Reuters
The blockade of Qatar could persist for quite a long time, according to the foreign minister of the UAE, who insisted that the Gulf States that have imposed the punitive barricade are not looking for a “quick fix.”
The UAE Minister of State for Foreign Affairs Anwar Gargash told Bloomberg earlier this week that the blockade would be in place for “weeks, months…as long as it takes them to realize that this is not a crisis that we are looking for a quick fix. This is a crisis that we want to get to the bottom of, and we want to take away Qatar’s huge, huge support for this extremism and terrorism that we are seeing everywhere.”
Despite the bluster, the blockade for the past month and a half has not gone according to plan.

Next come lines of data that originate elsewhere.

Relaxed structures: Cmcm ScSi(111) on Fm-3m Cu(110)

2 cells of ScSi(111) on 6 of Cu(110), with [11-2] along [1-1-1]; the film is strained by +2.0% and −4.5% in the plane and +0.7% along its normal. The learned potential PET-MAD placed the film on the substrate, for up to three pairs of terminations. DFT then relaxed up to 6 Å on each side of the interface, with the rest of the substrate held and the rest of the film rigid, and the same atoms of each slab alone.

The interface (60 Cu, 20 Sc and 20 Si atoms), relaxed in r2SCAN+rVV10:
100
Lattice="5.0479 3.5694 0 -5.0479 7.1388 0 0 0 38.4" pbc="T T F"
Cu -1.258 1.783 7.136
Cu 1.266 1.783 7.136
Cu -3.782 5.352 7.136
Cu -1.258 5.352 7.136
Cu 1.266 5.352 7.136
Cu -1.258 8.921 7.136
Cu -2.52 3.568 8.271
Cu 0.004 3.568 8.271
Cu 2.528 3.568 8.271
Cu -5.044 7.137 8.271
Cu -2.52 7.137 8.271
Cu 0.004 7.137 8.271
Cu -1.257 1.785 9.568
Cu 1.267 1.785 9.568
Cu -3.781 5.354 9.568
Cu -1.257 5.354 9.568
Cu 1.267 5.354 9.568
Cu -1.257 8.924 9.568
Cu 0.001 0 10.803
Cu -2.523 3.569 10.803
Cu 0.001 3.569 10.803
Cu 2.525 3.569 10.803
Cu -2.523 7.139 10.803
Cu 0.001 7.139 10.803
Cu -1.262 1.785 12.042
Cu 1.262 1.785 12.042
Cu -3.786 5.354 12.042
Cu -1.262 5.354 12.042
Cu 1.262 5.354 12.042
Cu -1.262 8.924 12.042
Cu -0.003 0.008 13.307
Cu -0.009 3.557 13.294
Cu 2.527 3.573 13.312
Cu -2.527 7.143 13.293
Cu 0.002 7.145 13.277
Cu 2.519 7.13 13.307
Cu 1.261 5.337 14.532
Cu -1.267 5.351 14.515
Cu 1.256 1.795 14.552
Cu 3.775 5.359 14.608
Cu -1.261 8.921 14.55
Cu 1.255 8.93 14.551
Cu -0.007 7.111 15.745
Cu 2.558 3.53 15.845
Cu -2.513 3.585 15.81
Cu 0.026 3.571 15.796
Cu 5.023 3.592 15.815
Cu -2.574 7.165 15.785
Cu -1.361 5.37 16.941
Cu 1.446 5.378 16.983
Cu 1.23 1.777 17.132
Cu -1.273 8.86 17.093
Cu 1.184 8.89 17.063
Cu -1.222 1.879 17.277
Cu 0.024 3.939 18.193
Cu 0.079 6.9 18.156
Cu -2.515 7.069 18.274
Cu 0.013 10.647 18.262
Cu 2.417 3.488 18.361
Cu -2.57 3.738 18.48
Si -1.263 5.548 19.693
Si 3.832 3.829 20.128
Sc -0.772 8.298 20.102
Sc -0.671 2.774 20.256
Sc 1.372 5.274 20.552
Si 1.966 2.575 20.806
Sc -3.655 7.047 20.754
Si 1.947 7.91 20.78
Si -1.956 3.108 22.564
Sc -1.37 5.743 22.629
Si -1.92 8.446 22.573
Sc 3.661 3.969 22.753
Sc 0.705 2.852 23.297
Sc 0.709 8.208 23.28
Si 1.226 5.503 23.428
Si -3.796 7.292 23.475
Si 2.434 4.248 25.153
Si -2.614 6.032 25.153
Sc -2.052 3.352 25.305
Sc -2.052 8.706 25.305
Sc 0.001 0.428 25.92
Sc 0.001 5.782 25.92
Si 0.561 3.1 26.071
Si 0.561 8.454 26.071
Si 1.767 1.86 27.745
Si 1.767 7.214 27.745
Sc 2.319 4.515 27.92
Sc -2.729 6.3 27.92
Sc -0.671 3.403 28.528
Sc -0.671 8.757 28.528
Si -0.087 0.694 28.645
Si -0.087 6.048 28.645
Sc 1.665 2.126 30.476
Si 1.029 4.81 30.464
Si -4.019 6.594 30.464
Sc 1.665 7.48 30.476
Sc 3.734 4.528 31.033
Sc -1.314 6.313 31.033
Si -0.764 3.56 31.35
Si -0.763 8.914 31.35

The strained slab of Cmcm ScSi(111) alone (20 Sc and 20 Si atoms), relaxed in r2SCAN+rVV10:
40
Lattice="5.0479 3.5694 0 -5.0479 7.1388 0 0 0 25.6" pbc="T T F"
Si 3.751 3.842 7.047
Si -1.297 5.626 7.047
Sc -0.744 8.236 7.35
Sc -0.744 2.882 7.35
Si 1.963 2.577 7.908
Si -3.085 4.362 7.908
Sc 1.338 5.272 7.927
Sc -3.71 7.057 7.927
Si -1.942 3.125 9.754
Si -1.942 8.479 9.754
Sc 3.664 3.98 9.866
Sc -1.384 5.765 9.866
Sc 0.699 2.877 10.473
Sc 0.699 8.231 10.474
Si 1.234 5.528 10.648
Si -3.814 7.313 10.648
Si 2.433 4.272 12.34
Si -2.615 6.056 12.34
Sc -2.053 3.376 12.492
Sc -2.053 8.73 12.492
Sc 0.001 0.452 13.107
Sc 0.001 5.806 13.107
Si 0.56 3.124 13.258
Si 0.56 8.478 13.258
Si 1.766 1.884 14.933
Si 1.766 7.238 14.933
Sc 2.318 4.539 15.107
Sc -2.73 6.324 15.107
Sc -0.672 3.427 15.715
Sc -0.672 8.781 15.715
Si -0.088 0.718 15.832
Si -0.088 6.072 15.832
Sc 1.664 2.15 17.663
Si 1.028 4.834 17.651
Si -4.02 6.618 17.651
Sc 1.664 7.504 17.663
Sc 3.733 4.552 18.22
Sc -1.315 6.337 18.22
Si -0.764 3.584 18.537
Si -0.764 8.938 18.537
Relaxed crystal structures

MgZnSn2As2P2 (C2), relaxed in r2SCAN:
{"group": "I2", "cell": {"a": 5.884, "b": 11.691, "c": 5.827, "beta": 89.57}, "sites": [["Zn", "2a", 0, 0.117, 0], ["Mg", "2b", 0.5, 0.3841, 0], ["Sn", "2a", 0, 0.6247, 0], ["Sn", "2b", 0.5, 0.8774, 0], ["As", "4c", 0.7586, 0.2464, 0.7686], ["P", "4c", 0.7543, 0.0042, 0.2399]]}

Relaxed structures: Fe7Pd

In Fe7Pd, every Fe atom was replaced by Mn or Ru. Each began in the structure of Fe7Pd, and the atoms and the lattice relaxed within its symmetry.

Fe7Pd (Im-3m), spin-polarized, relaxed in LAK (VASP):
{"group": "Im-3m", "cell": {"a": 5.944}, "sites": [["Fe", "6b", 0, 0, 0.5], ["Fe", "8c", 0.25, 0.25, 0.25], ["Pd", "2a", 0, 0, 0]]}

Fe7Pd (Im-3m), spin-polarized, relaxed in HSEsol (our DFT code):
{"group": "Im-3m", "cell": {"a": 5.815}, "sites": [["Fe", "6b", 0, 0, 0.5], ["Fe", "8c", 0.25, 0.25, 0.25], ["Pd", "2a", 0, 0, 0]]}

Mn7Pd (Im-3m), spin-polarized, unstable to distortion according to a learned potential, relaxed in PBEsol (our DFT code):
{"group": "Im-3m", "cell": {"a": 5.73}, "sites": [["Mn", "6b", 0, 0, 0.5], ["Mn", "8c", 0.25, 0.25, 0.25], ["Pd", "2a", 0, 0, 0]]}

Mn7Pd (Im-3m), spin-polarized, unstable to distortion according to a learned potential, relaxed in LAK (VASP):
{"group": "Im-3m", "cell": {"a": 6.424}, "sites": [["Mn", "6b", 0, 0, 0.5], ["Mn", "8c", 0.25, 0.25, 0.25], ["Pd", "2a", 0, 0, 0]]}

Mn7Pd (Im-3m), spin-polarized, unstable to distortion according to a learned potential, relaxed in HSEsol (our DFT code):
{"group": "Im-3m", "cell": {"a": 6.39}, "sites": [["Mn", "6b", 0, 0, 0.5], ["Mn", "8c", 0.25, 0.25, 0.25], ["Pd", "2a", 0, 0, 0]]}

Mn7Pd (Im-3m), spin-polarized, unstable to distortion according to a learned potential, relaxed in HSE06 (our DFT code):
{"group": "Im-3m", "cell": {"a": 6.479}, "sites": [["Mn", "6b", 0, 0, 0.5], ["Mn", "8c", 0.25, 0.25, 0.25], ["Pd", "2a", 0, 0, 0]]}

Ru7Pd (Im-3m), unstable to distortion according to a learned potential, relaxed in PBEsol (our DFT code):
{"group": "Im-3m", "cell": {"a": 6.053}, "sites": [["Pd", "2a", 0, 0, 0], ["Ru", "6b", 0, 0, 0.5], ["Ru", "8c", 0.25, 0.25, 0.25]]}

Ru7Pd (Im-3m), unstable to distortion according to a learned potential, relaxed in LAK (VASP):
{"group": "Im-3m", "cell": {"a": 6.18}, "sites": [["Pd", "2a", 0, 0, 0], ["Ru", "6b", 0, 0, 0.5], ["Ru", "8c", 0.25, 0.25, 0.25]]}

Ru7Pd (Im-3m), unstable to distortion according to a learned potential, relaxed in HSEsol (our DFT code):
{"group": "Im-3m", "cell": {"a": 6.0}, "sites": [["Pd", "2a", 0, 0, 0], ["Ru", "6b", 0, 0, 0.5], ["Ru", "8c", 0.25, 0.25, 0.25]]}

Ru7Pd (Im-3m), unstable to distortion according to a learned potential, relaxed in HSE06 (our DFT code):
{"group": "Im-3m", "cell": {"a": 6.041}, "sites": [["Pd", "2a", 0, 0, 0], ["Ru", "6b", 0, 0, 0.5], ["Ru", "8c", 0.25, 0.25, 0.25]]}

Ru7Pd (Im-3m), held on the lattice of Fe7Pd, relaxed in r2SCAN (our DFT code):
{"group": "Im-3m", "cell": {"a": 5.814}, "sites": [["Pd", "2a", 0, 0, 0], ["Ru", "6b", 0, 0, 0.5], ["Ru", "8c", 0.25, 0.25, 0.25]]}

Ru7Pd (Im-3m), held on the lattice of Fe7Pd, relaxed in PBEsol (our DFT code):
{"group": "Im-3m", "cell": {"a": 5.738}, "sites": [["Pd", "2a", 0, 0, 0], ["Ru", "6b", 0, 0, 0.5], ["Ru", "8c", 0.25, 0.25, 0.25]]}

Ru7Pd (Im-3m), held on the lattice of Fe7Pd, relaxed in LAK (VASP):
{"group": "Im-3m", "cell": {"a": 5.944}, "sites": [["Pd", "2a", 0, 0, 0], ["Ru", "6b", 0, 0, 0.5], ["Ru", "8c", 0.25, 0.25, 0.25]]}

Ru7Pd (Im-3m), held on the lattice of Fe7Pd, relaxed in HSEsol (our DFT code):
{"group": "Im-3m", "cell": {"a": 5.815}, "sites": [["Pd", "2a", 0, 0, 0], ["Ru", "6b", 0, 0, 0.5], ["Ru", "8c", 0.25, 0.25, 0.25]]}

Ru7Pd (Im-3m), held on the lattice of Fe7Pd, relaxed in HSE06 (our DFT code):
{"group": "Im-3m", "cell": {"a": 5.884}, "sites": [["Pd", "2a", 0, 0, 0], ["Ru", "6b", 0, 0, 0.5], ["Ru", "8c", 0.25, 0.25, 0.25]]}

Qatar has still been able to import food and other necessities, while its exports of oil and gas have gone on uninterrupted. Moreover, the blockade by Saudi Arabia, the UAE, Bahrain and Egypt has not succeeded in isolating Qatar. In fact, Qatar has grown closer to Turkey and Iran, a development the Gulf States were hoping to avoid.

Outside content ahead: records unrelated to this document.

Relaxed structures: Nb2Co3Zn2

Films of Nb2Co3Zn2 were cut with (0001), (11-20) or (10-11) faces. Each has the bulk's composition, and bare surfaces. Indices refer to the conventional cell of the ordered crystal (R-3m). The in-plane lattice was held at the bulk's, and all atoms relaxed.

Nb2Co3Zn2 (R-3m), spin-polarized, relaxed in r2SCAN:
{"group": "R-3m", "cell": {"a": 4.223, "c": 19.004}, "sites": [["Co", "3a", 0, 0, 0], ["Co", "6c", 0, 0, 0.2605], ["Nb", "6c", 0, 0, 0.3882], ["Zn", "6c", 0, 0, 0.1331]]}

The (0001) surface of Nb2Co3Zn2 (R-3m), 12.6 Å film, spin-polarized, relaxed in r2SCAN:
14
Lattice="4.2234 0 0 -2.1117 3.6576 0 0 0 24.3769" pbc="T T F"
Zn 0 2.438 6.539
Co 0 0 7.586
Nb 2.112 1.219 7.929
Co 0 2.438 9.067
Nb 0 0 10.013
Co 2.112 1.219 10.406
Zn 0 2.438 11.556
Zn 2.112 1.219 12.821
Co 0 2.438 13.971
Nb 0 0 14.364
Co 2.112 1.219 15.31
Nb 0 2.438 16.448
Co 0 0 16.791
Zn 2.112 1.219 17.837

The (11-20) surface of Nb2Co3Zn2 (R-3m), 10.5 Å film, spin-polarized, relaxed in r2SCAN:
35
Lattice="6.788 -0.0178 0 -2.6098 6.8338 0 0 0 21.3664" pbc="T T F"
Zn 3.128 2.523 6.442
Zn 1.05 4.293 6.442
Nb 5.414 0.767 6.485
Co 0.828 1.68 6.519
Co 3.35 5.136 6.519
Nb -1.236 6.049 6.485
Co -1.305 3.417 6.589
Co 0 0 8.505
Co 4.664 1.698 8.545
Co -0.486 5.118 8.545
Zn 2.363 0.901 8.571
Nb 0.11 2.671 8.574
Nb 4.068 4.145 8.574
Zn 1.815 5.915 8.571
Nb 5.404 0.741 10.683
Co 0.861 1.637 10.683
Zn 3.13 2.467 10.683
Co -1.305 3.417 10.683
Zn 1.048 4.349 10.683
Co 3.317 5.179 10.683
Nb -1.225 6.075 10.683
Zn 2.363 0.901 12.796
Co 4.664 1.698 12.821
Nb 0.11 2.671 12.793
Nb 4.068 4.145 12.793
Co -0.486 5.118 12.821
Zn 1.815 5.915 12.796
Co 0 0 12.861
Co 0.828 1.68 14.848
Co -1.305 3.417 14.778
Co 3.35 5.136 14.848
Nb 5.414 0.767 14.881
Zn 3.128 2.523 14.924
Zn 1.05 4.293 14.924
Nb -1.236 6.049 14.881

The (11-20) surface of Nb2Co3Zn2 (R-3m), 10.5 Å film, spin-polarized, relaxed in PBEsol:
35
Lattice="6.7696 0.0001 0 -2.5849 6.7685 0 0 0 21.3664" pbc="T T F"
Zn 3.133 2.565 6.414
Zn 1.052 4.203 6.414
Nb 5.406 0.814 6.519
Nb -1.221 5.955 6.519
Co 0.856 1.615 6.62
Co 3.328 5.154 6.62
Co -1.292 3.384 6.7
Co 0 0 8.497
Zn 2.371 0.891 8.562
Co 4.659 1.699 8.598
Nb 0.132 2.652 8.596
Nb 4.053 4.117 8.596
Co -0.474 5.07 8.598
Zn 1.814 5.878 8.562
Nb 5.395 0.746 10.683
Co 0.869 1.626 10.683
Zn 3.137 2.434 10.683
Co -1.292 3.384 10.683
Zn 1.047 4.334 10.683
Co 3.316 5.143 10.683
Nb -1.21 6.023 10.683
Zn 2.371 0.891 12.804
Co 4.659 1.699 12.769
Nb 0.132 2.652 12.77
Nb 4.053 4.117 12.77
Co -0.474 5.07 12.769
Zn 1.814 5.878 12.804
Co 0 0 12.869
Co 0.856 1.615 14.747
Co -1.292 3.384 14.666
Co 3.328 5.154 14.747
Nb 5.406 0.814 14.848
Nb -1.221 5.955 14.848
Zn 3.133 2.565 14.952
Zn 1.052 4.203 14.952

The (10-11) surface of Nb2Co3Zn2 (R-3m), 10.7 Å film, spin-polarized, relaxed in PBEsol:
21
Lattice="6.7696 0.0001 0 -1.2925 3.9784 0 0 0 22.8798" pbc="T T F"
Nb 4.71 3.729 6.685
Co 1.267 0.412 7.296
Zn 3.615 1.174 7.293
Co 5.912 1.921 7.933
Zn 1.566 2.708 7.91
Co 3.794 3.432 8.744
Nb 0.583 0.19 9.489
Nb 4.381 1.423 9.98
Zn 1.976 2.841 10.545
Co -0.274 2.11 10.833
Co 4.185 3.559 11.44
Co 3.166 1.029 12.047
Zn 0.916 0.298 12.335
Nb 5.28 1.715 12.899
Nb 2.309 2.949 13.39
Co 4.575 3.685 14.136
Co 3.749 1.218 14.947
Zn 1.326 0.431 14.97
Zn 6.047 1.964 15.587
Co 1.625 2.727 15.584
Nb 3.659 3.388 16.195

“As with their disastrous war in Yemen, Saudi Arabia and the UAE radically overstated their prospects for success and failed to have a plausible plan B in case things did not go to plan,” wrote Marc Lynch, of George Washington University, according to the Washington Post. “The anti-Qatar quartet seems to have overestimated Qatari fears of isolation from the GCC and their own ability to inflict harm on their neighbor.”
The U.S. government has been trying to lower the temperature in the region and help resolve the crisis diplomatically, U.S. President Donald Trump’s vocal attacks on Qatar notwithstanding. Secretary of State Rex Tillerson shuffled between Kuwait, Qatar and Saudi Arabia last week to mediate, and while it wasn’t initially clear that he had come away with anything concrete, the U.S. and Qatar did sign an agreement to combat terrorism financing, a move that would seem to offer the Gulf States some consolation while also simultaneously taking away a bit of their leverage.
On Tuesday, the Gulf States revised their demands against Qatar, a sign that international pressure is starting to wear on them. The original 13 demands have been trimmed to just 6, which no longer include the shuttering of Qatar-based news outlet Al-Jazeera. But Gulf officials scrambled to maintain an appearance of resolve and strength after the revision. “Of course we are all for compromise but there will be no compromise on these six principles,” said Abdallah Al-Mouallimi, Saudi ambassador to the U.N., according to the Wall Street Journal.
Qatar feels that it won the initial round against the Gulf States in the court of international opinion. “It’s not because they are showing a sign of good faith as much as responding to the heat they received for the unreasonable demands they initially made,” Qatar’s ambassador to the UN said on Tuesday, the WSJ reported.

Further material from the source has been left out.